Tuesday, October 27, 2009

Lego Indiana Jones - Review

I finally put a stake through Resident Evil's heart last Saturday, so that night I started playing Lego Indiana Jones. The next day, around noon or so, I beat Lego Indiana Jones. And no, I wasn't up playing it all night or anything. The game is just really short and really easy.

Backing up a bit, I played both of the Lego Star Wars games and I thought they were pretty fun. They weren't gaming Hall of Fame caliber or anything, but they were amusing diversions. Now I'm a big fan of Indiana Jones (both Raiders and Last Crusade would probably make my top 20 films list), so I thought I'd give this game a shot.

To end any suspense, it's not as good as the Star Wars titles. That may be a little surprising since it came after them and benefits from some additional polish. But I think the failing is more conceptual, an inherent difference between Star Wars and Indiana Jones. In the Star Wars games, some of the levels are played on foot, say blasting Stormtroopers in the halls of the Death Star while saving Leia. Others are played in Lego vehicles, like piloting an X-wing or the Millennium Falcon. There was enough variety that the game didn't get dull...about the time you thought "I'm tired of jumping around this swamp with Yoda" they'd stick you on a speeder bike on Endor to mix things up.

But Indiana Jones doesn't really have that. Oh, there's the minecart section from Temple of Doom, but for the most part it's Indiana Jones running around in tombs, solving puzzles, and avoiding snakes. It's fun for a while but if you get bored of that formula, there's just more and more of the same. On top of that, the game really plays up the 3D-platforming during the puzzle solving sections, and you don't get any control of the camera. That leads to some unnecessary plunges into instant-death pits.

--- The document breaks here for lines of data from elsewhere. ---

PbTeO3 (P21/c) by r²SCAN -> net magnetic moment μ 0.00 μ_B/atom
LiCuO2 (P21/c), gap: HSE06, wavelength: 589, thickness: 500 by r2SCAN+rVV10 with independent particles and HSE06's gap, at 589 nm -> index of refraction at λ = 589 nm (if hν is below the direct bandgap) 3.58, Δn at 589 nm (for hν < direct Eg) 0.892
CaSnSe2 (R-3m) by HSE -> mean atomic volume 27.2 A^3/atom
CrB-type CaSi by r²SCAN -> r2SCAN resistivity of a square wire of width 8 nm at 300 K 42.2 uOhm cm
NaSi2BO6 (I41/a) by r²SCAN -> net magnetic moment μ 0.00 μ_B/atom
NiO2 (Pnnm) by r²SCAN -> ΔEf -0.79 eV per atom
KBi2SbO6 (R3) by r²SCAN -> volumetric mass density 6.97 g/cm^3, energy above the lowest-energy combination of other phases 25 meV/atom, cohesive energy per atom 4.01 eV per atom
SnO (Pca2_1) by HSE -> computed bandgap energy 2.35 eV [measured: SnO (P4/nmm): band gap = 0.7 eV]
Li4SrP2 (R-3m), temperature: 600, bands: hse06, doping: 20 by Boltzmann transport with scattering in proportion to the density of states (r2SCAN's bands fitted to HSE06's, with spin-orbit coupling) -> n-type Seebeck coefficient S (n = 10²⁰ cm⁻³, T = 600 K, scattering rate ∝ DOS) -170 μV/K, thermopower at p = 10²⁰ cm⁻³ and T = 600 K with a scattering rate proportional to the density of states 163 μV/K
KZn2ScTe4 (P-3m1) by r²SCAN (remark: without LO-TO splitting) -> highest-frequency Γ mode without LO–TO splitting 248 1/cm
Cs2WO4 (Pnma) by G0W0 from r2SCAN -> computed Eg,dir − Eg (G0W0, no excitonic effects) 0.00 eV
AcAl2Si2 (P-3m1) by r²SCAN -> volumetric mass density 4.87 g/cm^3, cohesive energy per atom 4.41 eV per atom, N(EF) 0.344 per eV per atom
HfZrSe2S4 (Pm) by r2SCAN+rVV10 -> CBM effective mass 0.28 m_e
CuC4N3 (Ima2) by r2SCAN+D4 -> static dielectric constant ε0 4.5
CsCu3ZnTe3 (R3m) by HSE -> computed bandgap energy 0.00 eV
SnWO4 (Pnna) by r2SCAN+rVV10 -> mean atomic volume 13.5 A^3/atom [measured: volume = 13.65 Å³/atom (diffraction)]
TiCo2Rh (P4/mmm) by r²SCAN -> spin polarisation P of the electric current -48 %, minimum plasma energy ħω_p over all directions 4.16 eV, free-carrier plasma frequency along the direction where it is highest 4.29 eV, bulk resistivity times mean free path, ρ0λ 12.1 10⁻¹⁶ Ω m², ρλ along the best axis 12.1 10⁻¹⁶ Ω m², resistivity times electron mean free path along the axis where the product is largest 12.1 10⁻¹⁶ Ω m²
TlInSe2 (I4/mcm) by HSE06+D3 -> computed minimum direct band gap 0.93 eV, volumetric mass density 7.46 g/cm^3, energy above the lowest-energy combination of other phases -48 meV/atom [measured: smallest direct gap = 1.36 eV (TlSe type, single crystal, forbidden direct transition fit, optical absorption), density = 7.18 g/cm³ (tetragonal, single crystal, 293 K)]
arsenopyrite-type FeAsSe, temperature: 300 by r²SCAN -> largest eigenvalue of κ_lat (r2SCAN, phonon BTE, T = 300 K) 26.42 W/(m K), r2SCAN BTE phonon thermal conductivity κph in the direction of poorest heat conduction at 300 K 23.45 W/(m K), lattice thermal conductivity anisotropy ratio κ_max/κ_min at 300 K (BTE, r2SCAN) 1.13, isotopically pure average lattice thermal conductivity at 300 K (r2SCAN, BTE) 26.60 W/(m K), average relative linewidth ⟨Γ/ω⟩ at 300 K from the r2SCAN phonon Boltzmann equation 0.2 %, r2SCAN BTE coherent share of κ_lat at 300 K 1 %
AgCl (P6_3/mmc) by r2SCAN+rVV10 -> ΔEf -0.66 eV per atom [measured: AgCl (Fm-3m): formation enthalpy = -30.36 kcal/mol (298.15 K)]
Y2ThSe4 (Cmmm) by r2SCAN+rVV10 -> mean atomic volume 27.1 A^3/atom
Na2Ni3S4 (P1) by r²SCAN -> volumetric mass density 3.63 g/cm^3, energy above the lowest-energy combination of other phases 88 meV/atom, cohesive energy per atom 3.77 eV per atom
Na3NbS4 (I-42m) by r²SCAN -> ΔEf -1.28 eV per atom
ThC3 (C2/m) by r²SCAN -> mean atomic volume 16.5 A^3/atom
rock-salt LaSb by r2SCAN+rVV10 -> mean atomic volume 34.9 A^3/atom [measured: volume = 33.93 Å³/atom (diffraction)]
Ac2TiO5 (Pnma) by r²SCAN -> ΔEf -3.64 eV per atom
scheelite-type NaLaMo2O8 (I-4) by r²SCAN -> maximum zone-center phonon frequency without the nonanalytic correction 904 1/cm, phonon frequency ω of the strongest Raman-active mode with 120 < ω < 400 cm⁻¹ 318 1/cm, dS/dΩ of the strongest Raman line within 120–400 cm⁻¹ 187.0 10⁻⁹ per cm and steradian, total Raman dS/dΩ (non-LO modes, 120–400 cm⁻¹) 609.4 10⁻⁹ per cm and steradian, area of the dominant Raman band in the 120–400 cm⁻¹ window normalised to the whole-spectrum area 14 %
NaYSnF6 (P3) by r²SCAN -> net magnetic moment μ 0.00 μ_B/atom
RhCuBe2 (Fm-3m) by r²SCAN -> ΔEf -0.44 eV per atom
H-phase Ti2AlN by r²SCAN -> maximum zone-center phonon frequency without the nonanalytic correction 600 1/cm, frequency of the lowest-lying optical mode 109 1/cm, root-mean-square vibrational frequency 346 1/cm
PbSnO3 (R3c) by GGA-PBE -> volumetric mass density 8.76 g/cm^3, energy above the lowest-energy combination of other phases 74 meV/atom, cohesive energy per atom 4.46 eV per atom [measured: PbSnO3 (phase not stated): density = 8.1 g/cm³]
YRh2Zn3 (Pma2) by r²SCAN -> net magnetic moment μ 0.00 μ_B/atom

The designers tried to make up for these issues by making the game easy. Really easy. You can die as much as you want with essentially no consequences (just a little lost money...er Lego studs). Now, I don't mind if a game is easy as sometimes it's fun to just experience a game without the frustration of constant failure. But combine the fact that it's easy and the fact that it's short, and you can see why I beat the game in just a few hours. You can go back into each level and comb for secrets, but unless you're trying to get all the Achievements or just desperate to justify purchasing the game, there really isn't much draw to do so.

Ultimately, Lego Indiana Jones is like the little bag of potato chips that comes with your Subway sandwich. It's tasty for a few moments, but ultimately it's disposable.